After I moved back to Australia, I worked with Engineers
Without Borders in Melbourne, and started reviewing comedy
shows. I also went to storytelling gigs and did spots, and after
two years I was ready to tell a joke. The first couple of times
I tried to do comedy, I couldn’t even get on stage – I walked
past the venue. I managed to get two minutes out the
second time.
Eventually, I wanted to see if I had what it takes to write
a whole hour of comedy. A friend suggested the title
Parasites Lost, and as soon as he said it, I knew the show
I could write. I could talk about the parasites I’d contracted;
how those parasites work; fun facts about parasites; and my
adventures and misadventures along the way in dealing with
them. I wrote it in 2016, and trialled it on an audience at the
Melbourne Fringe. It was terrifying, very much like parasites –
I guess that’s the attraction for me, and what draws me back.

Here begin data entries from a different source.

Computed values

Crystal, Symmetry, Functional, Result
strontium lead fluoride SrPb3F8, I4/mmm, r2SCAN meta-GGA, effective hole mass parallel to the ab plane 6.6 m0; effective hole mass along the crystallographic c axis 3.7 m0
CsSbP2S7, C2, r2SCAN+rVV10, hole effective mass along [100] 2.3 m0; hole eff. mass (b direction) 3.3 m0; hole effective mass perpendicular to the ab plane 5.3 m0
Ba2CdSbP, P2_1/m, r2SCAN+rVV10, hole eff. mass (b direction) 0.11 m0; hole effective mass at 5 degrees from the crystallographic c direction 0.57 m0; m_h at 5° to the (100) plane normal 1.7 m0
barium iron selenide Ba2FeSe3, Pnma, r2SCAN+rVV10, effective hole mass along the crystallographic c axis 5.6 m0; hole effective mass along [100] 12 m0; hole eff. mass (b direction) 15 m0
calcium tin chloride CaSnCl4, C2/m, r2SCAN+rVV10, hole mass 12° off the ab-plane normal 0.77 m0; hole eff. mass (b direction) 1.3 m0; effective mass of holes at 12° to the a-axis 3.4 m0
TlPu2O6, P-31m, r2SCAN meta-GGA, effective hole mass parallel to the ab plane 5.1 m0; effective hole mass along the crystallographic c axis 5.5 m0
germanium selenide (GeSe), Imm2, r2SCAN+rVV10, hole eff. mass (b direction) 0.21 m0; hole effective mass along [100] 1.1 m0; effective hole mass along the crystallographic c axis 1.3 m0
cesium cadmium tin fluoride Cs3Cd2SnF9, P-3m1, r2SCAN meta-GGA, effective hole mass parallel to the ab plane 1.4 m0; effective hole mass along the crystallographic c axis 2.4 m0
rubidium protactinium arsenide RbPaAs2, R-3m, r2SCAN+rVV10, effective hole mass parallel to the ab plane 1.2 m0; effective hole mass along the crystallographic c axis 12 m0
copper titanium selenide Cu2TiSe3, C2/m, r2SCAN meta-GGA, hole eff. mass (b direction) 0.35 m0; hole mass 7° off the ab-plane normal 0.98 m0; effective mass of holes at 7° to the a-axis 1.7 m0
C38H32F2N2Si2, P-1, r2SCAN+rVV10, hole effective mass at 16° from the b axis 19 m0; hole effective mass m_h* at 20° to the [111] axis 25 m0
neodymium cuprate (Nd2CuO4), Cmce, r2SCAN meta-GGA, effective hole mass along the crystallographic c axis 0.52 m0; hole effective mass along [100] 6.5 m0; hole eff. mass (b direction) 16 m0
intermetallic K3NaMg2Sn2, Pm, r2SCAN meta-GGA, hole effective mass m_h* at 7° to the [10−1] axis 0.45 m0; hole eff. mass (b direction) 0.90 m0; hole effective mass m_h* at 7° to the [101] axis 3.6 m0
barium calcium molybdenum nitride Ba9Ca3Mo4N16, P2_1, r2SCAN meta-GGA, hole eff. mass (b direction) 5.4 m0; effective mass of holes at 8° to the a-axis 10 m0; hole mass 8° off the ab-plane normal 35 m0
La2(HPO3)3·2H2O, P-1, r2SCAN meta-GGA, hole mass 10° off the ab-plane normal 6.8 m0; hole effective mass m_h* at 9° to the [1−10] axis 17 m0
TlNi(BO3)2, R-3, r2SCAN+U, effective hole mass parallel to the ab plane 1.5 m0; effective hole mass along the crystallographic c axis 1.8 m0
Sr2Cd(BO3)2, C2/m, r2SCAN meta-GGA, hole eff. mass (b direction) 0.70 m0; hole mass 8° off the ab-plane normal 6.1 m0; effective mass of holes at 8° to the a-axis 18 m0
NaTi2Cl6, C2/m, r2SCAN+U, hole eff. mass (b direction) 2.9 m0; hole effective mass along [100] 7.1 m0
Ag3GeF7, Cm, r2SCAN meta-GGA, hole effective mass at 3 degrees from the crystallographic c direction 2.3 m0; hole eff. mass (b direction) 8.3 m0; m_h at 3° to the (100) plane normal 21 m0
Ba3SiO, Pnma, r2SCAN+rVV10, effective hole mass along the crystallographic c axis 0.55 m0; hole eff. mass (b direction) 0.79 m0; hole effective mass along [100] 0.82 m0
Rb3OI, P6_3/mmc, r2SCAN+rVV10, effective hole mass parallel to the ab plane 7.1 m0; effective hole mass along the crystallographic c axis 4.9 m0
Tl2MnAcCl8, P-1, r2SCAN+U+rVV10, hole effective mass m_h* at 13° to the [01−1] axis 2.0 m0; hole effective mass m_h* at 27° to the [1−1−1] axis 3.5 m0; hole effective mass m_h* at 16° to the [111] axis 10 m0
BaLaSe2F, P4/nmm, r2SCAN+rVV10, effective hole mass parallel to the ab plane 1.2 m0
TeSe2, R-3m, r2SCAN+rVV10, effective hole mass parallel to the ab plane 0.76 m0; effective hole mass along the crystallographic c axis 0.36 m0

After Melbourne, I did the Adelaide Fringe and then Melbourne
Comedy Festival – it sold out there, which I didn’t expect. But
it ticks the box of morbid fascination, and talking about poo is
usually funny. It’s an enormous act of faith in an audience that
when you share some of the uglier bits of yourself with them,
they’ll act with kindness and laugh rather than judging you.
So far it’s worked out.
One thing I’ve learnt through parasites is that we’re not the
independent organisms we think we are – we’re part of a much
broader ecosystem. We think we’re in charge of our bodies,
but so frequently aren’t. Sometimes it feels like we’re just
going along for the ride in these flesh vehicles of ours.